John "Coffee" Williams and his nephew Sam Watt opened the Ohio Club in 1905, naming it after their family's home state since the Illinois Club and Kentucky Club had already claimed theirs on Central Avenue. The location across from Bathhouse Row was prime real estate in a resort town that drew the rich and the criminal in roughly equal measure. The club operated legally as a bar and casino until Arkansas banned gambling in 1913. After that, the front became the Ohio Cigar Store. The bar moved behind a false wall. Gaming tables went upstairs. Two separate phone numbers in advertisements hinted at the arrangement. When the Eighteenth Amendment killed alcohol nationwide in 1919, the booze just moved upstairs too.
Hot Springs was neutral territory for organized crime. Al Capone came through to meet local bookies. Lucky Luciano met with Hot Springs chief of detectives Herbert "Dutch" Akers near the club. Bugsy Siegel and Owney Madden drank here. Local gambling czar William Stokley Jacobs made the Ohio Club his office and partnered with Williams and Watt in the 1920s. Al Jolson performed in 1915. Babe Ruth stopped by during spring training.
Prosecuting attorney Sid McMath shut down every gambling house in Hot Springs in 1946. When McMath was elected governor in 1948, his local allies got voted out and the tables quietly reopened. The casino finally closed for good in 1967. Through all of it, the bar never stopped pouring. The Ohio Club has never once closed its doors.
After hours, the staff leave whatever is happening alone. Doors slam in rooms where nobody is standing. Glasses clink together at the mahogany bar as though someone is raising a toast. Music drifts from empty rooms with no instruments or speakers. Footsteps climb the stairs to the old gambling floor, the same staircase gangsters used to reach the illegal card tables above. The staff investigated a few times early on and stopped bothering. Whoever is still drinking at the Ohio Club after closing has been coming here longer than anyone on the payroll.

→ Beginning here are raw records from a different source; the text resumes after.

Computed values

* Ni3Sn-type Ni3In, Rh dopant on an In site, 1 out of 6: BLYP (remark: doubtful: it includes the strain energy of another functional's geometry) energy of substitution 0.30 eV
* ordered PtS0.5SeTe0.5 [Pm], P dopant on a Te site (site 2 of 2), 1 out of 4: HSE06+D3(BJ) energy of substitution 0.30 eV
* CrO2F2 [P21/c], Nb substituting for Cr, 1 in 8: rVV10 (remark: doubtful: this method may have relaxed the cell to another structure than the given one) energy of substitution -1.04 eV
* Bi2 Pt1 Sr6 [P-62m], Hf dopant on a Sr site (11-fold site), 1 out of 18: vdW-DF2 (remark: doubtful: it includes the strain energy of another functional's geometry) energy of substitution 2.80 eV
* Ta4Pt5Ge5 [P1], Si substituting for Ge (9-fold site), 1 in 10: GGA-PBEsol (remark: doubtful: it relaxed to a cell whose proportions differ from the given one's by over 8%) energy of substitution -0.20 eV
* HfZr3Sb2As2 [P3m1], Ge substituting for As (next to 6 Zr), 1 in 8: r2SCAN meta-GGA energy of substitution 0.93 eV
* C8 Hf3 Nb1 Ta4 [P2/m], Bi dopant on a Ta site (site 1 of 3), 1 out of 8: HSE06 hybrid DFT (remark: doubtful: it includes the strain energy of another functional's geometry) energy of substitution 8.14 eV
* Ag2 Mg13 [P-1], In dopant on an Ag site, 1 out of 6: OFR2 (remark: doubtful: it includes the strain energy of another functional's geometry) energy of substitution 0.19 eV
* Al1 B1 P2 [Pmn21], Zn dopant on an Al site, 1 out of 8: GGA-PBEsol energy of substitution 0.61 eV
* C54 TiSi2 [Fddd], Mg substituting for Ti, 1 in 12: r2SCAN meta-GGA energy of substitution 3.10 eV
* Al2 B1 In1 P4 [R3m], Si dopant on an Al site (site 1 of 2), 1 out of 8: GGA-PBEsol energy of substitution 1.21 eV
* Mn1 O4 Ti1 [P21/c], P dopant on an O site (next to 1 Mn and 2 Ti), 1 out of 24: AM05 (remark: doubtful: it includes the strain energy of another functional's geometry) energy of substitution 4.70 eV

The exterior keeps its original A-frame roof and rounded dome-shaped portico. Five triple-pane arched windows with circular decorative panels line the front. A life-sized Al Capone statue sits on a bench outside. The club was listed on the National Register of Historic Places in 1985 as part of the Hot Springs Central Avenue Historic District and was inducted into the Arkansas Food Hall of Fame in 2025.

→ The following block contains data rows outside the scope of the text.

DFT results

Ir2ZrSi, (001) surface slab, about 10 Å thick, orientation given in the ordered crystal's axes, with ruthenium in place of the outermost iridium by r2SCAN => density of electronic states g(E) within roughly 0.2 eV on either side of the Fermi level 0.709 states/eV per atom
ordered InAs0.5Sb0.5 (space group C2/m, no. 12), (100) slab, d_slab = 13.5 Å by r2SCAN => mean nearest-neighbour distance 2.760 Å, slab thickness between the outermost nuclei 12.48 Å, shortest interatomic distance 2.656 Å
BaRh2Sb (space group R-3m), (11-20) surface, 6.7 Å film by r2SCAN => surface formation energy 1.00 J/m²
GaNi2Y2 (space group Immm, no. 71), (100) slab, d_slab = 6.2 Å by PBEsol => density of electronic states g(E) within roughly 0.2 eV on either side of the Fermi level 0.812 states/eV per atom
Nb (space group P63/mmc), Ta substituting for Nb (16-fold site), 1 in 36 by optB88-vdW => density of electronic states g(E) within roughly 0.4 eV on either side of the Fermi level 0.883 states/eV per atom
YFeGe2 (space group R-3m) by PBEsol (remark: not the ground state) => lattice parameter a 3.997 Å, cell length c 14.78 Å, D_calc 7.064 g/cc, mean nearest-neighbour distance 2.537 Å, shortest interatomic distance 2.422 Å
PdNiHf10 (space group C2/m, no. 12) by PBEsol (remark: doubtful: the cell and its end members may not have kept one structure) => energy of mixing ΔE_mix (reference states: Hf5Pd and Hf5Ni, both in space group Cmmm) 6.911 meV per atom
Al4PtIr3 (space group P4/mmm, no. 123), (110) slab, d_slab = 8.2 Å by MS-PBEl => vacuum work function 5.06 eV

Mike and Dona Pettey purchased the business in 2010 and the building in 2016. Saddiq and Jeannie Mir became the most recent owners in 2023. The club still runs live music and serves classic cocktails alongside its famous burgers. A luxury loft apartment above the bar opened in October 2020 for overnight guests who want to sleep above the room where Capone played cards. The Ohio Club has been open since 1905 and doesn't appear to have a last call.